Available on pub.dev.

Features

Streaming chat responses
Tool/function calling
Vision (image) support
Embeddings
Thinking mode support
Model management (list, pull, show, version)

Streaming Reliability Guarantees

NDJSON chunk-boundary-safe parsing: stream frames are buffered across transport chunks and parsed only when newline-terminated
Bounded malformed-line retries: parser tolerates up to 3 consecutive malformed non-empty lines
Explicit failure on persistent corruption: parser throws LLMApiException after retry budget exhaustion (no silent infinite dropping)

Installation

dependencies:
  llm_ollama: ^0.1.5

Prerequisites

You need Ollama running locally or on a server. Install from ollama.com.

# Pull a model
ollama pull qwen3:0.6b

Usage

Basic Chat

import 'package:llm_ollama/llm_ollama.dart';

final repo = OllamaChatRepository(baseUrl: 'http://localhost:11434');

final stream = repo.streamChat('qwen3:0.6b', messages: [
  LLMMessage(role: LLMRole.user, content: 'Hello!'),
]);

await for (final chunk in stream) {
  print(chunk.message?.content ?? '');
}

With Thinking Mode

final stream = repo.streamChat('qwen3:0.6b',
  messages: messages,
  think: true, // Enable thinking mode
);

await for (final chunk in stream) {
  if (chunk.message?.thinking != null) {
    print('Thinking: ${chunk.message!.thinking}');
  }
  print(chunk.message?.content ?? '');
}

Tool Calling

final stream = repo.streamChat('qwen3:0.6b',
  messages: messages,
  tools: [MyTool()],
);

Vision

import 'dart:convert';
import 'dart:io';

final imageBytes = await File('image.png').readAsBytes();
final base64Image = base64Encode(imageBytes);

final stream = repo.streamChat('llama3.2-vision:11b', messages: [
  LLMMessage(
    role: LLMRole.user,
    content: 'What is in this image?',
    images: [base64Image],
  ),
]);

Embeddings

final embeddings = await repo.embed(
  model: 'nomic-embed-text',
  messages: ['Hello world', 'Goodbye world'],
);

Non-Streaming Response

Get a complete response without streaming:

final response = await repo.chatResponse('qwen3:0.6b', messages: [
  LLMMessage(role: LLMRole.user, content: 'Hello!'),
]);

print(response.content);
print('Tokens: ${response.evalCount}');

Using StreamChatOptions

Encapsulate all options in a single object:

import 'package:llm_core/llm_core.dart';

final options = StreamChatOptions(
  think: true,
  tools: [MyTool()],
  toolAttempts: 5,
  timeout: Duration(minutes: 5),
  retryConfig: RetryConfig(maxAttempts: 3),
);

final stream = repo.streamChat('qwen3:0.6b', messages: messages, options: options);

Python-Style Parity Options

llm_ollama defaults to automatic tool execution for backward compatibility. If you want ollama-python style manual tool loops, disable auto-execution and consume toolCalls directly from streamed chunks.

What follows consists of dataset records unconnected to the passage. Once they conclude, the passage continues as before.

According to ML-r2SCAN+rVV10 with HSE06 band edges, Pm-3m BaZrO3(100) with a P-6m2 WN(0001) overlayer (remark: this method failed a lab check) has an n-type Schottky barrier of 1.15 eV.

According to ML-r2SCAN+rVV10 with HSE06 band edges, C2/m In2Si2O7(110) with a Pm-3m RuAl(100) overlayer (remark: this method failed a lab check) has an n-type Schottky barrier of 0.91 eV.

At the ML-r2SCAN+rVV10 with HSE06 band edges level, Pmc21 InGaN2(010) [wurtzite (10-10)] with a Pbcn W2C(101) overlayer (remark: this method failed a lab check) shows an n-type Schottky barrier of -0.17 eV.

According to ML-r2SCAN+rVV10 with HSE06 band edges, P4/mmm NbRu(101) on P3121 GaPO4(0001) (remark: this method failed a lab check) has an n-type Schottky barrier of 1.78 eV.

According to ML-r2SCAN+rVV10 with HSE06 band edges, Fd-3m Ge(100) with a P42/mnm CrO2(110) overlayer (remark: this method failed a lab check) has an n-type Schottky barrier of 0.91 eV.

According to ML-r2SCAN+rVV10 with HSE06 band edges, R-3m Sb(0001) on P-3m1 ZrSe2(0001) (remark: this method failed a lab check) has an n-type Schottky barrier of 0.15 eV.

According to ML-r2SCAN+rVV10 with HSE06 band edges, I4/mcm Co2B(101) on Pnnm RuAs2(010) (remark: this method failed a lab check) has an n-type Schottky barrier of -0.01 eV.

According to ML-r2SCAN+rVV10 with HSE06 band edges, P63/mmc Al5C3N(0001) with a Pnma Ni2Si(001) overlayer (remark: this method failed a lab check) has an n-type Schottky barrier of 0.86 eV.

According to ML-r2SCAN+rVV10 with HSE06 band edges, P21/m V2O5(001) with a P63/mmc Ti3SiC2(0001) overlayer (remark: this method failed a lab check) has an n-type Schottky barrier of 0.26 eV.

At the ML-r2SCAN+rVV10 with HSE06 band edges level, R-3c CaCO3(10-14) with a P63/mmc Zr(0001) overlayer (remark: this method failed a lab check) shows an n-type Schottky barrier of 2.11 eV.

According to ML-r2SCAN+rVV10 with HSE06 band edges, Fm-3m Ag(111) on I4/mmm Ba2HfS4(001) (remark: this method failed a lab check) has an n-type Schottky barrier of -0.30 eV.

According to ML-r2SCAN+rVV10 with HSE06 band edges, P-4m2 Ga2AsP(100) [zincblende (110)] with a Fm-3m Ni(100) overlayer (remark: this method failed a lab check) has an n-type Schottky barrier of 0.94 eV.

At the ML-r2SCAN+rVV10 with HSE06 band edges level, C2/c BiO2(11-1) with a P63/mmc Dy(10-11) overlayer (remark: this method failed a lab check; 4f levels left out) shows an n-type Schottky barrier of 0.05 eV.

At the ML-r2SCAN+rVV10 with HSE06 band edges level, Fd-3m ZnGa2O4(110) with a Cmmm Ta5B6(111) overlayer (remark: this method failed a lab check) shows an n-type Schottky barrier of 0.86 eV.

According to ML-r2SCAN+rVV10 with HSE06 band edges, P-4m2 InGaSb2(001) [zincblende (100)] with a P4/mmm FePd(100) overlayer (remark: this method failed a lab check) has an n-type Schottky barrier of 0.06 eV.

At the ML-r2SCAN+rVV10 with HSE06 band edges level, I-42d ZnCN2(110) with a P63/mcm Zr5Ge3(10-10) overlayer (remark: this method failed a lab check) shows an n-type Schottky barrier of 2.01 eV.

At the ML-r2SCAN+rVV10 with HSE06 band edges level, P63/mmc Os(10-10) on P41212 SiO2(101), fit 2 (remark: this method failed a lab check) shows an n-type Schottky barrier of 3.42 eV.

At the ML-r2SCAN+rVV10 with HSE06 band edges level, P63/mmc Nb4AlC3(0001) on Immm Li2PdO2(011) (remark: this method failed a lab check) shows an n-type Schottky barrier of 1.03 eV.

According to ML-r2SCAN+rVV10 with HSE06 band edges, Pa-3 PdSb2(100) on P42/nmc HfO2(100), fit 4 (remark: this method failed a lab check) has an n-type Schottky barrier of 2.76 eV.

According to ML-r2SCAN+rVV10 with HSE06 band edges, Pcca BiGaO3(100) with an Im-3m Li(100) overlayer (remark: this method failed a lab check) has an n-type Schottky barrier of 0.20 eV.

According to ML-r2SCAN+rVV10 with HSE06 band edges, P63/mmc C(0001) on P-31m BaSb2O6(10-12) (remark: this method failed a lab check) has an n-type Schottky barrier of 1.07 eV.

According to ML-r2SCAN+rVV10 with HSE06 band edges, I4/mmm Ca2ZnN2(001) with a Fm-3m TiN(100) overlayer, fit 3 (remark: this method failed a lab check) has an n-type Schottky barrier of 0.37 eV.

According to ML-r2SCAN+rVV10 with HSE06 band edges, P-62m CaAgAs(10-10) with a Cmcm TiSi2(001) overlayer (remark: this method failed a lab check) has an n-type Schottky barrier of -0.02 eV.

At the ML-r2SCAN+rVV10 with HSE06 band edges level, Cmc21 Ca3Ti2O7(100) with a P21/m Pt6Si5(001) overlayer (remark: this method failed a lab check) shows an n-type Schottky barrier of 0.30 eV.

Values estimated by a neural network for materials that may not exist:

At the ML model of a dielectric-dependent hybrid + SOC level, CaSnO3/LaAl0.75Y0.25O3 on K0.5Ag0.5SbO3(001) (remark: this method failed a lab check) shows a conduction band offset (second layer relative to the first layer) of 2.01 eV.
At the ML-HSE06 level, Mg on Bi's site in BiPO4 in P21/m (remark: further charges may be stable) shows a (0/1−) CTL above the VBM of 0.64 eV.
According to ML-r2SCAN+rVV10, Li2Y(BH4)S2 in #143 has an effective mass (holes) of 1.26 m_0.
At the ML-r2SCAN level, amorphous Ge36Se46S18 (remark: a learned potential made the glass) shows a zero-frequency dielectric constant of 8.9.
At the ML-r2SCAN level, AgSiAs(001) in #14 (from the bulk band edges) shows a VBM depth below vacuum of 4.74 eV.
According to ML-r2SCAN, a-(La2O3)0.333(SiO2)0.573(MgO)0.093 (remark: a learned potential made the glass) has a ΔE_f of -3.38 eV/atom.
According to ML-r2SCAN+rVV10, BiAsO3 in #58 has an effective mass (holes) of 1.66 m_0.
According to ML-r2SCAN+rVV10 with HSE06 band edges, a Hf3Si2(110) (P4/mbm) contact to ZnGa2S4(100) (I-4) (remark: this method failed a lab check) has an n-type Schottky barrier of 1.38 eV.
According to ML-r2SCAN+rVV10, K4Cu2BiSb in #4 has an effective mass (holes) of 2.71 m_0.
At the ML-r2SCANh level, MgSeO4·2H2O in #146 shows an estimated E_g of 5.85 eV.
At the ML-HSE06 level, C on N's site in Ca(N3)2 in Fddd (remark: further charges may be stable) shows a (0/1−) CTL above the VBM of 1.82 eV.
At the ML-r2SCAN+rVV10 level, Cs6I14F3(112) in #62 shows a surface energy γ of 0.19 J/m².
According to ML-DD-RSH-CAM, the Al(Sn) defect in Zn2SnSe4 in #82 (remark: further charges may be stable) has a (0/1−) CTL above the VBM of 0.28 eV.
At the ML-r2SCAN level, MgZnAl4O8 in #33 shows an effective mass (holes) of 6.4 m_0.
At the ML-r2SCAN level, Sc2Pd5Si3 in #36 shows a formation energy from the elements of -0.86 eV/atom.
At the ML-r2SCAN+rVV10 with HSE06 band edges level, monolayer Bi2Se3 on Co(0001) (remark: this method failed a lab check) shows an n-type Schottky barrier of -0.80 eV.
At the ML-r2SCAN level, Ti5TaRu4 in #123 shows a bulk modulus B of 212 GPa.
At the ML-r2SCAN+rVV10 level, ordered MgTe0.25S0.75(102) in #121 shows a VBM depth below vacuum of 6.21 eV.
At the ML-HSE06 level, RaLi4Mo3O13 in #43 shows a formation energy from the elements of -2.13 eV/atom.
At the ML-r2SCAN level, a-Si0.89Y0.09La0.02O1.228N0.478 (remark: a learned potential made the glass) shows a ΔE_f of -2.39 eV/atom.
At the ML-r2SCAN+rVV10 level, an Au(001)/NaCl(001) (rock salt structure) stack (remark: this method failed a lab check) shows an interfacial work of separation of 0.43 J/m².
According to ML-r2SCAN+rVV10, amorphous Si49Y25La22Zr4 oxide (remark: a learned potential made the glass) has an energy of formation of -3.43 eV/atom.
At the ML model of a dielectric-dependent hybrid + SOC level, BaTiO3/Ba0.5Sr0.5HfO3 on La0.5Bi0.5Ga0.75Sc0.25O3(001) (remark: this method failed a lab check) shows a conduction band offset (second layer relative to the first layer) of 2.02 eV.
At the ML-HSE06 + SOC level, In0.0625Al0.5625Ga0.375As/GaAs1−xSbx (x = 0.8125), (001) orientation, at the in-plane lattice constant of InP (remark: this method failed a lab check) shows a valence band offset (first layer relative to the second layer) of -0.86 eV.
At the ML-r2SCAN level, the (10-1) surface of Y2SrTiO6 in P21/c (from the bulk band edges) shows a VBM depth below vacuum of 5.66 eV.
At the ML-r2SCAN+rVV10 level, the LaRu2(110) (Fd-3m)/CeO2(110) (Fm-3m) interface (remark: this method failed a lab check) shows an interfacial work of separation of 2.58 J/m².
At the ML-PBEsol level, Nb9Fe6Co13NiBi9 in #216 shows a modulus of rigidity (G) of 73 GPa.
At the ML-r2SCAN+rVV10 with HSE06 band edges level, 1L MoSSe (Se side down) in contact with graphite (remark: this method failed a lab check) shows an n-type Schottky barrier of 0.88 eV.
At the ML-r2SCANh level, Eu3SbO7 in #63 shows a static k value of 20.1.
According to ML-r2SCAN, the neutral V(As) defect in MgAs in #61 (As-rich growth conditions) has a defect formation enthalpy ΔH_f of 2.27 eV.
At the ML model of a dielectric-dependent hybrid + SOC level, K0.5Na0.5SbO3/KNbO3 on LSAT(001) (remark: this method failed a lab check) shows a conduction band offset (second layer relative to the first layer) of 0.83 eV.
According to ML-r2SCAN+rVV10, a-(SnO2)0.638(In2O3)0.227(GeO2)0.135 (remark: a learned potential made the glass) has an energy of formation of -1.76 eV/atom.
Compound & Method & Remark & Result \\
\hline
KTa$_{x}$Sb$_{1-x}$O$_{3}$ (x = 0.75)/BaSnO$_{3}$ on a (001) SrTiO$_{3}$ substrate & an ML model of a dielectric-dependent hybrid + SOC & this method failed a lab check & ΔE$_{c}$ (BaSnO$_{3}$ relative to KTa$_{0.75}$Sb$_{0.25}$O$_{3}$) -0.51 eV \\
NaNbO3/SrZrO3 on LaScO3(001) & an ML model of a dielectric-dependent hybrid + SOC & this method failed a lab check & ΔE$_{c}$ (SrZrO$_{3}$ relative to NaNbO$_{3}$) 2.21 eV \\
β-AlIn0.25Ga0.75O3/β-Al1.5In0.5O3 on β-Ga2O3(010) & an ML model of a dielectric-dependent hybrid + SOC & this method failed a lab check & ΔE$_{c}$ (β-Al$_{1.5}$In$_{0.5}$O$_{3}$ relative to β-AlIn$_{0.25}$Ga$_{0.75}$O$_{3}$) 0.19 eV \\
LaInO3/SrZr0.25Ge0.75O3 on GdScO3(001) & an ML model of a dielectric-dependent hybrid + SOC & this method failed a lab check & ΔE$_{c}$ (SrZr$_{0.25}$Ge$_{0.75}$O$_{3}$ relative to LaInO$_{3}$) -0.70 eV \\
Ca$_{x}$Pb$_{1-x}$HfO$_{3}$ (x = 0.5)/Ba$_{x}$Ca$_{1-x}$ZrO$_{3}$ (x = 0.5) on a (001) Sr$_{0.5}$Pb$_{0.5}$Zr$_{0.5}$Ti$_{0.5}$O$_{3}$ substrate & an ML model of a dielectric-dependent hybrid + SOC & this method failed a lab check & ΔE$_{c}$ (Ba$_{0.5}$Ca$_{0.5}$ZrO$_{3}$ relative to Ca$_{0.5}$Pb$_{0.5}$HfO$_{3}$) -0.33 eV \\
KTaO$_{3}$/Ba$_{x}$Sr$_{1-x}$ZrO$_{3}$ (x = 0.5) on a (001) PbHfO$_{3}$ substrate & an ML model of a dielectric-dependent hybrid + SOC & this method failed a lab check & ΔE$_{c}$ (Ba$_{0.5}$Sr$_{0.5}$ZrO$_{3}$ relative to KTaO$_{3}$) 1.58 eV \\
LaGaO$_{3}$/Sr$_{0.5}$Pb$_{0.5}$Zr$_{0.25}$Sn$_{0.75}$O$_{3}$ on a (001) BaSnO$_{3}$ substrate & an ML model of a dielectric-dependent hybrid + SOC & this method failed a lab check & ΔE$_{c}$ (Sr$_{0.5}$Pb$_{0.5}$Zr$_{0.25}$Sn$_{0.75}$O$_{3}$ relative to LaGaO$_{3}$) -0.30 eV \\
β-(Al$_{x}$In$_{1-x}$)$_{2}$O$_{3}$ (x = 0.75)/β-(Al$_{x}$Ga$_{1-x}$)$_{2}$O$_{3}$ (x = 0.25) on a (010) β-AlGaO$_{3}$ substrate & an ML model of a dielectric-dependent hybrid + SOC & this method failed a lab check & ΔE$_{c}$ (β-Al$_{0.5}$Ga$_{1.5}$O$_{3}$ relative to β-Al$_{1.5}$In$_{0.5}$O$_{3}$) -0.23 eV \\
LaInO$_{3}$/BaSnO$_{3}$ on a (001) Sr$_{0.5}$Pb$_{0.5}$HfO$_{3}$ substrate & an ML model of a dielectric-dependent hybrid + SOC & this method failed a lab check & ΔE$_{c}$ (BaSnO$_{3}$ relative to LaInO$_{3}$) -2.35 eV \\
Sr$_{0.5}$Pb$_{0.5}$Zr$_{0.25}$Ti$_{0.75}$O$_{3}$/KTaO$_{3}$ on a (001) Ba$_{0.5}$Pb$_{0.5}$Hf$_{0.5}$Ti$_{0.5}$O$_{3}$ substrate & an ML model of a dielectric-dependent hybrid + SOC & this method failed a lab check & ΔE$_{c}$ (KTaO$_{3}$ relative to Sr$_{0.5}$Pb$_{0.5}$Zr$_{0.25}$Ti$_{0.75}$O$_{3}$) 0.11 eV \\
PbTiO$_{3}$/BaSnO$_{3}$ on a (001) SrHfO$_{3}$ substrate & an ML model of a dielectric-dependent hybrid + SOC & this method failed a lab check & ΔE$_{c}$ (BaSnO$_{3}$ relative to PbTiO$_{3}$) -0.60 eV \\
NaNbO3/LaScO3 on KTa0.5Nb0.5O3(001) & an ML model of a dielectric-dependent hybrid + SOC & this method failed a lab check & ΔE$_{c}$ (LaScO$_{3}$ relative to NaNbO$_{3}$) 3.00 eV \\
La$_{x}$Y$_{1-x}$InO$_{3}$ (x = 0.5)/Ba$_{x}$Sr$_{1-x}$GeO$_{3}$ (x = 0.5) on a (001) PrScO$_{3}$ substrate & an ML model of a dielectric-dependent hybrid + SOC & this method failed a lab check & ΔE$_{c}$ (Ba$_{0.5}$Sr$_{0.5}$GeO$_{3}$ relative to La$_{0.5}$Y$_{0.5}$InO$_{3}$) -3.05 eV \\
β-(Al$_{x}$Ga$_{1-x}$)$_{2}$O$_{3}$ (x = 0.125)/β-Al$_{2}$O$_{3}$ on a (001) β-Ga$_{2}$O$_{3}$ substrate & an ML model of a dielectric-dependent hybrid + SOC & this method failed a lab check & ΔE$_{c}$ (β-Al$_{2}$O$_{3}$ relative to β-Al$_{0.25}$Ga$_{1.75}$O$_{3}$) 1.63 eV \\
La$_{x}$Y$_{1-x}$GaO$_{3}$ (x = 0.5)/PbGeO$_{3}$ on a (001) SrTiO$_{3}$ substrate & an ML model of a dielectric-dependent hybrid + SOC & this method failed a lab check & ΔE$_{c}$ (PbGeO$_{3}$ relative to La$_{0.5}$Y$_{0.5}$GaO$_{3}$) -3.89 eV \\
Ba$_{0.5}$Sr$_{0.5}$Hf$_{0.25}$Sn$_{0.75}$O$_{3}$/Ba$_{x}$Sr$_{1-x}$HfO$_{3}$ (x = 0.5) on a (001) KTaO$_{3}$ substrate & an ML model of a dielectric-dependent hybrid + SOC & this method failed a lab check & ΔE$_{c}$ (Ba$_{0.5}$Sr$_{0.5}$HfO$_{3}$ relative to Ba$_{0.5}$Sr$_{0.5}$Hf$_{0.25}$Sn$_{0.75}$O$_{3}$) 0.96 eV \\
Na$_{x}$Ag$_{1-x}$NbO$_{3}$ (x = 0.5)/SrTiO$_{3}$ on a (001) YGa$_{0.75}$Lu$_{0.25}$O$_{3}$ substrate & an ML model of a dielectric-dependent hybrid + SOC & this method failed a lab check & ΔE$_{c}$ (SrTiO$_{3}$ relative to Na$_{0.5}$Ag$_{0.5}$NbO$_{3}$) 0.55 eV \\
Y0.5Bi0.5InO3/LaAl0.25Sc0.75O3 on SrTiO3(001) & an ML model of a dielectric-dependent hybrid + SOC & this method failed a lab check & ΔE$_{c}$ (LaAl$_{0.25}$Sc$_{0.75}$O$_{3}$ relative to Y$_{0.5}$Bi$_{0.5}$InO$_{3}$) 1.20 eV \\
β-Al$_{0.75}$In$_{0.5}$Ga$_{0.75}$O$_{3}$/β-Al$_{1.25}$In$_{0.25}$Ga$_{0.5}$O$_{3}$ on a (010) β-Al$_{0.25}$Ga$_{1.75}$O$_{3}$ substrate & an ML model of a dielectric-dependent hybrid + SOC & this method failed a lab check & ΔE$_{c}$ (β-Al$_{1.25}$In$_{0.25}$Ga$_{0.5}$O$_{3}$ relative to β-Al$_{0.75}$In$_{0.5}$Ga$_{0.75}$O$_{3}$) 0.84 eV \\
K$_{x}$Na$_{1-x}$NbO$_{3}$ (x = 0.5)/BaHf$_{x}$Ge$_{1-x}$O$_{3}$ (x = 0.75) on a (001) K$_{0.5}$Ag$_{0.5}$Ta$_{0.25}$Nb$_{0.75}$O$_{3}$ substrate & an ML model of a dielectric-dependent hybrid + SOC & this method failed a lab check & ΔE$_{c}$ (BaHf$_{0.75}$Ge$_{0.25}$O$_{3}$ relative to K$_{0.5}$Na$_{0.5}$NbO$_{3}$) 2.83 eV \\
PbZrO$_{3}$/La$_{x}$Y$_{1-x}$ScO$_{3}$ (x = 0.5) on a (001) SrTiO$_{3}$ substrate & an ML model of a dielectric-dependent hybrid + SOC & this method failed a lab check & ΔE$_{c}$ (La$_{0.5}$Y$_{0.5}$ScO$_{3}$ relative to PbZrO$_{3}$) 2.33 eV \\
LaAl$_{x}$Sc$_{1-x}$O$_{3}$ (x = 0.25)/LaGa$_{x}$Y$_{1-x}$O$_{3}$ (x = 0.5) on a (001) KTa$_{0.25}$Nb$_{0.75}$O$_{3}$ substrate & an ML model of a dielectric-dependent hybrid + SOC & this method failed a lab check & ΔE$_{c}$ (LaGa$_{0.5}$Y$_{0.5}$O$_{3}$ relative to LaAl$_{0.25}$Sc$_{0.75}$O$_{3}$) 0.45 eV \\
β-(Al$_{x}$Ga$_{1-x}$)$_{2}$O$_{3}$ (x = 0.375)/β-Al$_{x}$In$_{1-x}$GaO$_{3}$ (x = 0.5) on a ($\bar{2}$01) β-Ga$_{2}$O$_{3}$ substrate & an ML model of a dielectric-dependent hybrid + SOC & this method failed a lab check & ΔE$_{c}$ (β-Al$_{0.5}$In$_{0.5}$GaO$_{3}$ relative to β-Al$_{0.75}$Ga$_{1.25}$O$_{3}$) -0.49 eV \\
β-Ga$_{2}$O$_{3}$/β-(Al$_{x}$Ga$_{1-x}$)$_{2}$O$_{3}$ (x = 0.125) on a (010) β-In$_{0.25}$Ga$_{1.75}$O$_{3}$ substrate & an ML model of a dielectric-dependent hybrid + SOC & this method failed a lab check & ΔE$_{c}$ (β-Al$_{0.25}$Ga$_{1.75}$O$_{3}$ relative to β-Ga$_{2}$O$_{3}$) 0.22 eV \\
Formula  Method  Remark  Result
amorphous As41Te59  ML-r²SCAN+D3  a learned potential made the glass  estimated band gap Eg excluding band-tail states 0.98 eV
Si21.6La18.4O38.4N21.6 glass  ML-DFT (r2SCAN)  a learned potential made the glass  estimated band gap including tail states 3.16 eV
Si24.8Sr15.8O47.5N11.9 glass  ML-DFT (r2SCAN)  a learned potential made the glass  estimated band gap including tail states 3.42 eV
amorphous Ge48Ta46Ti6 oxide  ML-hybrid DFT (HSE06)  a learned potential made the glass  estimated band gap including tail states 4.74 eV
gallium-germanium-selenium-sulfur glass (19 at.% Ga, 45 at.% Ge, 31 at.% Se and 5 at.% S)  ML-r²SCAN+D3  a learned potential made the glass  estimated band gap Eg excluding band-tail states 1.46 eV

final stream = repo.streamChat(
  'qwen3:0.6b',
  messages: messages,
  tools: [MyTool()],
  options: const StreamChatOptions(
    autoExecuteTools: false, // Manual tool loop
  ),
);

await for (final chunk in stream) {
  final toolCalls = chunk.message?.toolCalls ?? const [];
  if (toolCalls.isNotEmpty) {
    // Execute tools yourself, append tool messages, then call streamChat again.
  }
}

You can also pass Ollama chat fields supported by ollama-python:

final stream = repo.streamChat(
  'qwen3:0.6b',
  messages: messages,
  options: const StreamChatOptions(
    backendOptions: {
      'format': 'json',
      'options': {'temperature': 0},
      'keep_alive': '5m', // or keepAlive
    },
  ),
);

Model Management

final ollamaRepo = OllamaRepository(baseUrl: 'http://localhost:11434');

// List models
final models = await ollamaRepo.models();

// Show model info
final info = await ollamaRepo.showModel('qwen3:0.6b');

// Pull a model
await for (final progress in ollamaRepo.pullModel('qwen3:0.6b')) {
  print('${progress.status}: ${progress.progress * 100}%');
}

// Get version
final version = await ollamaRepo.version();

Advanced Configuration

Builder Pattern

Use the builder for complex configurations:

import 'package:llm_core/llm_core.dart';

final repo = OllamaChatRepository.builder()
  .baseUrl('http://localhost:11434')
  .maxToolAttempts(10)
  .retryConfig(RetryConfig(
    maxAttempts: 5,
    initialDelay: Duration(seconds: 1),
    maxDelay: Duration(seconds: 30),
  ))
  .timeoutConfig(TimeoutConfig(
    connectionTimeout: Duration(seconds: 10),
    readTimeout: Duration(minutes: 3),
    totalTimeout: Duration(minutes: 10),
  ))
  .build();

Retry Configuration

Configure automatic retries for failed requests:

import 'package:llm_core/llm_core.dart';

final repo = OllamaChatRepository(
  baseUrl: 'http://localhost:11434',
  retryConfig: RetryConfig(
    maxAttempts: 3,
    initialDelay: Duration(seconds: 1),
    maxDelay: Duration(seconds: 30),
    retryableStatusCodes: [429, 500, 502, 503, 504],
  ),
);

Timeout Configuration

Configure timeouts for different scenarios:

import 'package:llm_core/llm_core.dart';

final repo = OllamaChatRepository(
  baseUrl: 'http://localhost:11434',
  timeoutConfig: TimeoutConfig(
    connectionTimeout: Duration(seconds: 10),
    readTimeout: Duration(minutes: 2),
    totalTimeout: Duration(minutes: 10),
    readTimeoutForLargePayloads: Duration(minutes: 5), // For large images
  ),
);